It’s January, Manny Machado still hasn’t made a decision, and the Yankees have turned their attention elsewhere. After letting David Robertson sign with the Phillies on Thursday, the Bombers decided to bring back Zach Britton instead. According to Jeff Passan, the deal is for three guaranteed years. After the second season, the Yankees will be able to exercise a fourth-year option. If they choose not to, he’ll be able to opt out after the second year. You can read our coverage of the news here.

This is a move that they really had to make. Losing both D-Rob and Britton would have been a blow to the ‘pen, and that’s been their biggest strength for years now. First we had Andrew Miller, Aroldis Chapman, and Dellin Betances. Then they lost Miller and added Robertson to the mix. The late-2018 version of the bullpen that featured both Britton and Chad Green was probably the best version of the super-bullpen to date.

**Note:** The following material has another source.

First-principles data

With r2SCAN+rVV10, we obtain for InMe3 adsorbed on amorphous SiO2 with 4.1 Si-CH3 per nm² (adsorbed as the whole molecule, 0.69 per square nanometre) (remark: one small patch, and a learned potential made the glass; at best metastable, as a reacted form is lower in r2SCAN+rVV10) a shortest bond from adsorbate In to surface O of 2.56 Å and a largest change in In-C bond length on adsorption of 0.017 Å.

Computed values

* InSnP (No. 107): SCAN+rVV10 theoretical band gap 0.00 eV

Of course, at the 2018 trade deadline, their decision to acquire Britton was one that stemmed from necessity. There weren’t any ace pitchers that Brian Cashman could shake loose, so improving the bullpen was one way to get around a weaker rotation. The good news is that things in the starting pitcher department are much better heading into 2019. James Paxton and J.A. Happ are much better than the Sonny Gray/Domino German/Luis Cessa situation that the Bombers were stuck with for most of last season.

It’ll be interesting to see where the rest of the offseason takes the Yankees. They would achieve full super-bullpen status if they find a way to add Adam Ottavino, too. However, they would have a more well-rounded team if they’re able to land Manny Machado. This could be their last big move of the offseason, or we could see them sign both players. We still don’t know if they’re planning to stay under the luxury threshold, and this move doesn’t shed any light on that. Ken Rosenthal speculated that they’re tightening their budget and doesn’t expect them to spend big, though.

All things considered, this is a great deal for the Yankees. It helps to keep the bullpen a strength, and the contract has some unique opt outs if either party is dissatisfied. As long as the Yankees don’t cry poor and somehow use this move as a reason that they weren’t able to sign Machado, it’s an excellent one.